In October 1949 the paper reported that it had been accepted into the Catholic School Press Association “with a rating of First Honors, the second highest classification for High School newspapers. The rating was based on all of last year’s monthly publications, and a separate award, Second Honors, was given to The Last Roundup.”
In March 1950 The Roundup sponsored two writing contests. The first was an essay over the topic: The Catholic Answer to Communism. The students could research the topic to ready themselves for the contest but bring no source work with them to the library after school when the event was held. The winners would be recognized at graduation. The second contest was to write an original short story. The winner received $5.00 and had his story published in The Last Roundup. The banquet was held at Italian Village on May 4.
In 1952 – 1953 The Roundup was almost shut down for lack of funds. The Ministers Diary of September 1952 notes the decision that “In view of the Bishop’s attitude concerning interference of the selling of advertising in High School Papers with His Diocesan newspaper advertising, the printing of the Roundup will be discontinued, and a Ditto Edition of several pages will appear at intervals.”
Fortunately, a group of mothers held a series of Bingo parties to raise funds. The short story contest continued. The requirements were: “The story must be original and its length must be five hundred to fifteen hundred words. Stories that are typewritten must be double spaced on regular typewriting paper, and handwritten copies must be done neatly in ink.”

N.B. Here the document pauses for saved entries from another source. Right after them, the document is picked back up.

Cd3HgZn2Te6 (P3m1), at 1 GPa / Stillinger-Weber (force field) / volume per atom 31.3 Å^3/atom
hexagonal Nb2ZnC (No. 194), +1% (10-10) biaxial strain / HSE06 / volume per atom 14.6 Å^3/atom
orthorhombic Bi2O2S (No. 58), external pressure of 8 GPa / AM05 / volume per atom 16.2 Å^3/atom
rhombohedral Al5P3Sb2 (No. 160) / PET-OMat-S (machine-learned potential) / volume per atom 24.3 Å^3/atom
tetragonal LuMn2Si2 (No. 139) / r²SCAN (remark: doubtful) / volume per atom 15.2 Å^3/atom
hexagonal MoN (No. 194), -2.4% (10-10) biaxial strain / rMS-RPBEl / volume per atom 9.7 Å^3/atom; vs measured: unstrained MoN (P63mc): volume = 10.01 Å³/atom (diffraction)
TiNi2Si (Fm-3m) / OFR2 / volume per atom 11.8 Å^3/atom
rhombohedral ScSnSbTe4 (No. 160), uniaxially strained by +1% along [0001] / optB88-vdW / volume per atom 33.1 Å^3/atom
CaAuInGa (C2/m), at 1.5 GPa / r²SCAN / volume per atom 21.1 Å^3/atom
orthorhombic Ba2HfOS3 (No. 71) / PBEsol / volume per atom 23.4 Å^3/atom
orthorhombic Ag2CuIn (No. 47) / PET-OMat-S (machine-learned potential) (remark: doubtful) / volume per atom 17.5 Å^3/atom
tetragonal Ag2ZnSnS4 (No. 121) / TM / volume per atom 22.5 Å^3/atom
tetragonal CsRbH2I4 (No. 97) / WC / volume per atom 39.4 Å^3/atom
orthorhombic AuAlSSe (No. 24) / SG4 / volume per atom 21.8 Å^3/atom
RbBe2F5 (C2) / r²SCAN / volume per atom 14.0 Å^3/atom; vs measured: RbBe2F5 (P1): volume = 14.31 Å³/atom (diffraction)
ZrTiMo2Si4 (Pm) / PBEsol / volume per atom 14.9 Å^3/atom
ZrVAg (P4/nmm) / HISS+SOC / volume per atom 17.9 Å^3/atom
BaSnF6 (Fm-3m), -0.8% biaxial strain in the (001) plane / PBEsol+D3 / volume per atom 23.2 Å^3/atom
tetra-auricupride (AuCu), uniaxially strained by -1% along [110] / rVV10+SOC / volume per atom 15.2 Å^3/atom; vs measured: unstrained AuCu (P4/mmm): volume = 14.39 Å³/atom (diffraction)
hexagonal Sr3BAsO3 (No. 194) / PET-OMAD-S+D3(BJ) (machine-learned potential) / volume per atom 18.5 Å^3/atom
monoclinic AlB3Sb2As2 (No. 8) / PBEsol / volume per atom 17.9 Å^3/atom
W3Ir (Pm-3n) / TPSS / volume per atom 15.4 Å^3/atom
orthorhombic InAl3Sb4 (No. 38) / vdW-DF-cx / volume per atom 30.8 Å^3/atom
tetragonal MgMo2Pt3 (No. 123) / HSE06 / volume per atom 15.1 Å^3/atom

First-principles data

We ran r2SCAN+rVV10 on Rb3Zr2P5S18 (space group Cc, #9) and found that its electron density of states mass is 5.4 m_e, its effective density of conduction states at 300 K is 3.2e+20 per cm³, its distance to the next conduction band is 0.00 eV, its hole mass is 7.1 m_e, its hole density of states mass is 6.3 m_e and its effective density of valence states at 300 K is 3.9e+20 per cm³.
When K2MgCdSb2 (space group P-4m2, #115) is calculated with r2SCAN+rVV10, the electron density of states mass is 0.20 m_e, the effective density of conduction states at 300 K is 2.3e+18 per cm³, the distance to the next conduction band is 0.76 eV, the hole mass is 0.47 m_e, the hole density of states mass is 3.4 m_e and the effective density of valence states at 300 K is 1.6e+20 per cm³.
We ran r2SCAN+rVV10 on KYZnTe3 (space group Cmcm, #63) and found that its electron density of states mass is 0.78 m_e, its effective density of conduction states at 300 K is 1.7e+19 per cm³, its distance to the next conduction band is 0.19 eV, its hole mass is 0.46 m_e, its hole density of states mass is 0.75 m_e and its effective density of valence states at 300 K is 1.6e+19 per cm³.
When C26H24CdF2N8O10 (space group P-1, #2) is calculated with r2SCAN+rVV10, the electron density of states mass is 11 m_e, the effective density of conduction states at 300 K is 8.7e+20 per cm³, the distance to the next conduction band is 0.06 eV, the hole mass is 6.2 m_e, the hole density of states mass is 7.7 m_e and the effective density of valence states at 300 K is 5.4e+20 per cm³.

The paper had two moderators this year, Mr. C. E. Johnson, S. J. and Mr. J. L. Vessels, S. J., one to deal with the financial problems and one to oversee the production. They announced an English essay contest over the life of St. Francis Xavier, What Does It Profit? 46 boys entered.
The Province Prefect report in 1954 noted that the paper “is financed by sponsors, since advertising in school papers is not countenanced in Dallas. The article are well written and have the spontaneity and freshness of the student-writers who produce them.”
The 1955 yearbook, under the direction of Mr. Earl Johnson, S. J., became the first hardcover yearbook. The Province Prefect report noted: “This year for the first time the school will produce a yearbook, instead of the ‘Final Roundup.’ It is understood that the yearbook can be produced as cheaply as the booklet that the school formerly published. The difference is in that the yearbook will be done by offset process, whereas in the booklet it was necessary to use cuts and regular printing. The plan is good. But as the school grows larger there be a tendency to let the yearbook become an expensive operation. I think that this should be guarded against.”
In 1956 – 1957 the staff was split into two groups, one for The Roundup and one for The Last Roundup. The March 8, 1957, Roundup reported extensively about the paper’s history and behind the scenes work. Under the direction of Mr. Richard W. McGowan, S. J., the newspaper returned “to newsprint in eight pages. This change enables The Roundup both to give a more current coverage of the news and to publish more pictures.”
According to the news coverage, McGowan would often claim in a stern and forbidding voice: “This is absolutely the last paper I’m going to put out. If those editors want to put out another one, it’s up to them . . . don’t expect me to do all the work again.” However, as time passed between editions McGowan regained his good humor and helped.
At this time The Roundup sent copies to many places across the city, state, country, and world. “In Dallas the Roundup [sic] is sent to most of the public high schools, to all the pastors and parish schools, to the Texas Catholic, the Chancelory, and the Public Library.”
It went to all Texas schools, both Catholic and non-Catholic, with which the school played football. It was mailed to all the Jesuit High Schools, to many Jesuit houses, and to priests who had served at Jesuit Dallas. In addition, it was mailed to Jesuits overseas, from Belgium, Ceylon, Cuba, Rome and Spain. Special “couriers” brought the paper to the local girls schools.
The 1957 Last Roundup, under the direction of Mr. R. Miller S. J. and Tracy Johnson as editor-in-chief, debuted a padded cover which would remain for some time. It sold for $4.00 with a $2.00 deposit. As the March 8, 1957 edition explains, “The sponsor drive this year is limited to Roundup and Las Roundup members. This drive will pay for the Roundup during the year . . . which is currently being distributed free, and will also help pay expenses on the Last Roundup. Each member’s quota is $100.00.”
The 1957 banquet was held at Donlen’s restaurant on Sunday, April 21. The staff was noted not only for the more frequent coverage but also for distributing the paper free since it was supported by profits from the yearbook. One speaker, graduate Mr. Burns and a former staff member noted that reporting and writing would help the students throughout their lives. “He said the ability of a person to express himself and his ideas would always . . . mark him as a learned man” (The Roundup May 1957).
All this work demanded workers, and the editor issued a passionate plea for more staff: “Five hundred students, all taking English four years, and thirty-five put out the school paper.”